Industry and macroeconomic factors
Inflation and economic recession are some of the economical factors affecting the search engine industry (Jones 2). Since the search industry depends of revenue from companies, any slight performance of these companies affects the performance of the entire industry (Jones 1).
Competitiveness and emergence of other customized portals, such as eBay, get into the search market making traditional players unable to break even (Jones 7). The shifting consumer demand also affects the search engine industry. This is in the sense that players have to adopt capabilities that can deliver on the end user demand (Jones 10).
The future prospect of Yahoo
Yahoo generates substantively its revenue from the sale of advertisements on short-term contracts. By January 2010, Yahoo had the world’s largest market share in online display advertising. Yahoo’s United States market share for display advertising was at 17 percent followed by Microsoft at 11 percent and AOL came in third at 7 percent.
The other competitive advantage is its customized web pages and services that meet the needs of customers (Jones 5). Yahoo’s high standard places the company at sustainable competitive advantage. The new innovative and novel products helped Yahoo set the benchmarks from the onset. Yahoo also has a stake of 40 percent in Alibaba Group Holding Ltd, which is valued at $120 billion (Jones 12).
The success of Yahoo 2011
Table: Yahoo Revenue in millions.
Source: (Frier, Sarah and Aaron Ricadela par. 4).

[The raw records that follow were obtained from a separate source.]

DFT results

compound & symmetry & case & method & result \\
\hline
tetragonal Ag2Pd9Nb & P4/mmm & Au substitutional on Pd (site 1 of 4), 1 in 18 & DFT-r2SCAN & density of states within about 0.4 eV of the Fermi level 0.747 states/eV per atom \\
orthorhombic FeB (iron monoboride) & Cmcm & Ni substitutional on Fe, 1 in 12 & DFT-r2SCAN & density of states within about 0.4 eV of the Fermi level 0.470 states/eV per atom; spin polarisation near the Fermi level -46.63 %; net spin moment of the cell 20.91 μB; largest spin moment on one atom 2.165 μB \\
tetragonal SnCuAg2Se4 & I-4 & - & rev-vdW-DF2 & density of states within about 0.4 eV of the Fermi level 0.539 states/eV per atom \\
Mg2ZrRh & F-43m & - & r2SCAN+SOC & density of states within about 0.4 eV of the Fermi level 0.832 states/eV per atom \\
tetragonal AlGaCu2Pd2Zr2 & P-4m2 & neutral Cu vacancy, 32-atom cell & optPBE-vdW & density of states within about 0.4 eV of the Fermi level 0.472 states/eV per atom \\
orthorhombic Ge2Si3C3 & Amm2 & - & GFN1-xTB (tight binding) & density of states within about 0.4 eV of the Fermi level 0.050 states/eV per atom \\
tetragonal Rh4ZrY3 & P4/mmm & - & DFT-PBEsol & density of states within about 0.4 eV of the Fermi level 0.602 states/eV per atom \\
orthorhombic CoZr3Ge2 & Pnma & - & DFT (LDA) & density of states within about 0.4 eV of the Fermi level 0.742 states/eV per atom \\
HfTiW14 & Cmmm & neutral W vacancy (site 3 of 6), 32-atom cell & HSEsol & density of states within about 0.4 eV of the Fermi level 0.441 states/eV per atom \\
tetragonal CuNi9Nb2 & P4/mmm & - & DFT-r2SCAN & density of states within about 0.4 eV of the Fermi level 0.676 states/eV per atom \\
trigonal Mo2NbTaC2 & P3m1 & W substitutional on Ta, 1 in 4 & DFT-r2SCAN & density of states within about 0.4 eV of the Fermi level 0.381 states/eV per atom \\
rhombohedral Al2Ag4Mg & R-3m & - & r2SCAN+SOC & density of states within about 0.4 eV of the Fermi level 0.263 states/eV per atom \\
Cu3AsSe4 & I-42m & Br substituting for Se, 1 in 16 & DFT-PBEsol & density of states within about 0.4 eV of the Fermi level 0.417 states/eV per atom \\
monoclinic Ti3NbO8 & Cm & - & optB88-vdW & density of states within about 0.4 eV of the Fermi level 0.583 states/eV per atom \\
Ta4Nb2VC7 & R3m & Si substituting for C (site 6 of 7), 14.3% Si & optB88-vdW & density of states within about 0.4 eV of the Fermi level 0.461 states/eV per atom \\
trigonal ZnRhTi & P-3m1 & - & BEEF-vdW & density of states within about 0.4 eV of the Fermi level 0.615 states/eV per atom \\
tetragonal Al4NiPt2Ru & I4/mmm & Ag substitutional on Ni, 1 in 4 & DFT-r2SCAN & density of states within about 0.4 eV of the Fermi level 0.313 states/eV per atom \\
monoclinic Sn8Cu7Au & P2/m & - & rev-vdW-DF2 & density of states within about 0.4 eV of the Fermi level 0.335 states/eV per atom \\
MgZrGa6 & P4/mmm & neutral Mg vacancy, 32-atom cell & DFT-r2SCAN & density of states within about 0.4 eV of the Fermi level 0.346 states/eV per atom \\
hexagonal CaRuO3 (calcium ruthenium trioxide) & P6322 & - & DFT (LDA) & density of states within about 0.4 eV of the Fermi level 0.554 states/eV per atom \\
orthorhombic Ag2SrSi2 & Fmmm & - & TASK & density of states within about 0.4 eV of the Fermi level 0.266 states/eV per atom \\
Y2PtN2 & I4/mmm & C substituting for N, 1 in 10 & DFT-HSE06 & density of states within about 0.4 eV of the Fermi level 0.197 states/eV per atom \\
Cu3SbSe4 & I-42m & Mo substituting for Cu (site 1 of 2), 6.67% Mo & BLYP & density of states within about 0.4 eV of the Fermi level 0.405 states/eV per atom \\
hexagonal In3Ir2Sc3 & P-62m & - & DFT (LDA) & density of states within about 0.4 eV of the Fermi level 0.618 states/eV per atom \\
tetragonal Al3CuAg3 & I4mm & Co substitutional on Ag (next to 4 Ag, 5 Al and 4 Cu), 1 in 15 & DFT-PBEsol & density of states within about 0.4 eV of the Fermi level 0.269 states/eV per atom \\
cubic InNi4Zr & F-43m & Sn substitutional on In, 25% Sn & DFT-r2SCAN & density of states within about 0.4 eV of the Fermi level 0.814 states/eV per atom \\
rhombohedral Zr2Hf2C3O & R-3m & neutral C vacancy (next to 6 Hf), 32-atom cell & DFT-HSE06 & density of states within about 0.4 eV of the Fermi level 0.223 states/eV per atom \\
Ca5In & P4/mmm & Ag substituting for In, 1 in 4 & DFT-PBEsol & density of states within about 0.4 eV of the Fermi level 1.017 states/eV per atom \\
tetragonal InAgCu2Ba & I4mm & - & DFT-PBEsol & density of states within about 0.4 eV of the Fermi level 0.470 states/eV per atom \\
tetragonal diplatinum silicide & - & - & optB88-vdW & density of states within about 0.4 eV of the Fermi level 0.284 states/eV per atom \\
antiperovskite NiFe3N & - & - & DFT-r2SCAN & density of states within about 0.4 eV of the Fermi level 0.731 states/eV per atom; spin polarisation near the Fermi level -76.34 %; largest spin moment on one atom 2.672 μB \\
monoclinic Cu2BaO3 & P2/m & - & DFT-r2SCAN & density of states within about 0.4 eV of the Fermi level 0.298 states/eV per atom \\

In the year 2011, social network Facebook overtook Yahoo in becoming the top search engine. The online entry of Facebook greatly reduced the market share. The loss of the top spot is attributed to the leadership strategies. The strategic recommendations by the top managers did not work effectively with the external and internal environments (Frier, Sarah and Aaron Ricadela 4).
The future revenue earning is estimated at over $80 billion from commercial advertisement through its radical business model by 2010-2015 (Frier, Sarah and Aaron Ricadela 5). However, this estimation has been scaled down due to the entry of Facebook, economic recession and other competitors.
In September 2011, Carol Bartz is removed as CEO of the company. This was followed by successive removal and replacement of CEOs within short periods (Jones 11-12). The implementation of strategies by the top management was ineffective and this created wariness amongst the shareholders.
Hence, the company had a challenge of finding a proficient CEO, who would provide effective leadership with innovative, proper vision, mission and policy. Nevertheless, since the hiring of Marissa Mayer as a CEO on July 2012, the company performed successfully. Marissa Mayer was a former executive of the Google Company.
Investment decision
If I had money, I would have invested in the company, because Yahoo has promising future prospects. On July 2013, Yahoo outshined Google due to the number of visits to its websites. During this period, the number of United States visitors clicked at 196 million an increase of 21 percent per year (Womack 7).
In 2012, Yahoo’s shares gained 58 percent. This year, the company plans to acquire San Francisco based Yelp company. Yelp’s shares have gone up by 30 percent (Womack 4). After a prudent analysis of Yahoo profitability and its management, investing in the company is highly recommended. Since the management is targeting and working effectively towards growing revenue, putting funds into the company is a good idea.
Works Cited
Frier, Sarah and Aaron Ricadela. “Yahoo Boosts Share Buyback by $5 Billion.” Bloomberg Technology. Web.
Jones, Gareth R. “Is Yahoos Business model Working in 2011.” A case study (2011): pp. 1-13. Web.
Womack, Brian. “Yahoo’s Profit Tops Estimates as Mayer’s Turnaround Gains Steam.” Web.